Jamie Lee Curtis details secret opioid addiction she hid for a decade

Updated

Jamie Lee Curtis is coming clean about the secret opioid addiction she battled for a full decade.

“I had a 10-year run, stealing, conniving," Curtis, 59, told People. "No one knew. No one."

The "Halloween" star was first prescribed opiates after a surgical procedure in 1989, and the subsequent years would find Curtis hunting down painkillers through any possible means -- even stealing pills from those closest to her.
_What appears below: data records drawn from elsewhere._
When indium monotelluride (InTe) in R3m is calculated with HSE06@PBE, the theoretical smallest direct gap is 0.655 eV. In experiments on InTe (I4/mcm), the band gap is 0.22 eV (polycrystal, optical absorption).
When 14H-silicon carbide (+1% biaxial strain in the (10-10) plane) is calculated with GFN1-xTB (tight binding), the theoretical smallest direct gap is 2.879 eV. Measurements on unstrained SiC (3C, F-43m) find a smallest direct gap of 6.0 eV (298 K).
When a freestanding sheet of BiSbTe3 is calculated with DFT-PBE, the theoretical smallest direct gap is 1.038 eV.
When ordered Sn0.2Si0.8C in I-4m2 (+3.6% shear strain between [100] and [001]) is calculated with DFT-PBE, the theoretical smallest direct gap is 1.219 eV.
We ran DFT-PBE on Li16Sb2N8O in R-3 (at 9 GPa) and found that its theoretical smallest direct gap is 2.787 eV.
When antiperovskite Ca3NBi in Pm-3m is calculated with PBE0@PBE, the theoretical smallest direct gap is 1.919 eV.
When SiC3 in Imm2 (+2% uniaxial strain along [100]) is calculated with HSE06@PBE, the theoretical smallest direct gap is 2.245 eV.
We ran r2SCAN+rVV10 on PtHfSe4 in P2/m and found that its theoretical smallest direct gap is 0.667 eV.
When a sheet of HfPtSe2Te2 is calculated with DFT-HSE06, the theoretical smallest direct gap is 1.200 eV.
We ran vdW-DF-cx+U on ordered Cd0.5Zn0.5O in R3m and found that its theoretical smallest direct gap is 0.223 eV.
We ran DFT (LDA) on SnGeSiN4 in Pm and found that its theoretical smallest direct gap is 1.513 eV.
We ran PBE0@PBE on Pb2Si3C5 in Cm and found that its theoretical smallest direct gap is 2.491 eV.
DFT results

Task: estimate the r2SCAN result for Li5La5Si4N12 (space group P-4b2, No. 117).
Answer: ΔE(VB1–VB2) 0.00 eV

Task: estimate the r²SCAN+rVV10 result for Hg11Ga4As4Br16 (space group C2/m, No. 12).
Answer: ΔE(VB1–VB2) 0.43 eV

Q: What does r²SCAN+rVV10 give for C16H17N3O2 (space group P-1)?
A: The ΔE(VB1–VB2) is 0.03 eV.

Q: What does r²SCAN+rVV10 give for C12H20N10O6Zn (space group P-1, No. 2)?
A: The ΔE(VB1–VB2) is 0.06 eV.

Task: estimate the r²SCAN+rVV10 result for C6H2N3O7Tl (space group P21/c).
Answer: ΔE(VB1–VB2) 0.00 eV

Task: estimate the r2SCAN result for Bi4O5Br2 (space group P2_1, No. 4).
Answer: ΔE(VB1–VB2) 0.00 eV

Task: estimate the r2SCAN result for SnTa(PO4)3 (space group R3c, No. 161).
Answer: ΔE(VB1–VB2) 0.03 eV

Task: estimate the r²SCAN+rVV10 result for defect chalcopyrite CdGa2Te4 (space group I-4).
Answer: ΔE(VB1–VB2) 0.00 eV

Q: What does r2SCAN give for Zn3Al2SeS5 (space group R3, No. 146)?
A: The ΔE(VB1–VB2) is 0.19 eV.

Task: estimate the r²SCAN+rVV10 result for Ba5In4Te4S7 (space group Imm2, No. 44).
Answer: ΔE(VB1–VB2) 0.29 eV

Q: What does r2SCAN give for MgTeO4 (space group P21/c)?
A: The ΔE(VB1–VB2) is 0.23 eV.

Q: What does r²SCAN+rVV10 give for ZrS4Cl6 (space group P-1, No. 2)?
A: The ΔE(VB1–VB2) is 0.07 eV.

Q: What does r2SCAN give for CsYW2O8 (space group P-3m1, No. 164)?
A: The ΔE(VB1–VB2) is 0.00 eV.

Q: What does r²SCAN+rVV10 give for C11H15N3O3 (space group P2_1, No. 4)?
A: The ΔE(VB1–VB2) is 0.00 eV.

Task: estimate the r²SCAN+rVV10 result for RbNa2Ag3As2 (space group R-3m, No. 166).
Answer: ΔE(VB1–VB2) 0.00 eV

Q: What does r²SCAN+rVV10 give for C2O2Cl2 (space group Pbca, No. 61)?
A: The ΔE(VB1–VB2) is 0.00 eV.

During this time, Curtis' career continued to flourish, even more effectively hiding her private pain. Some of her biggest films, including "Blue Steel," "My Girl" and "True Lies," were all released as she indulged in her addiction behind-the-scenes.

And outside of her own battle, Curtis knew the devastation of addiction firsthand through her own family: Her father, actor Tony Curtis, abused alcohol, cocaine and heroin, and in 1994, her' half-brother, Nicholas, died from a heroin overdose.

“I’m breaking the cycle that has basically destroyed the lives of generations in my family,” Curtis said.

She has now been sober for nearly two decades and continues to attend meetings, noting, "In recovery meetings, anyone who brings up opiates, the entire room will turn and look at me, because I’ll be like, ‘Oh here, talk to me. I’m the opiate girl.'"

Her sobriety, she said, is her "single greatest accomplishment ... bigger than my husband, bigger than both of my children and bigger than any work, success, failure. Anything.”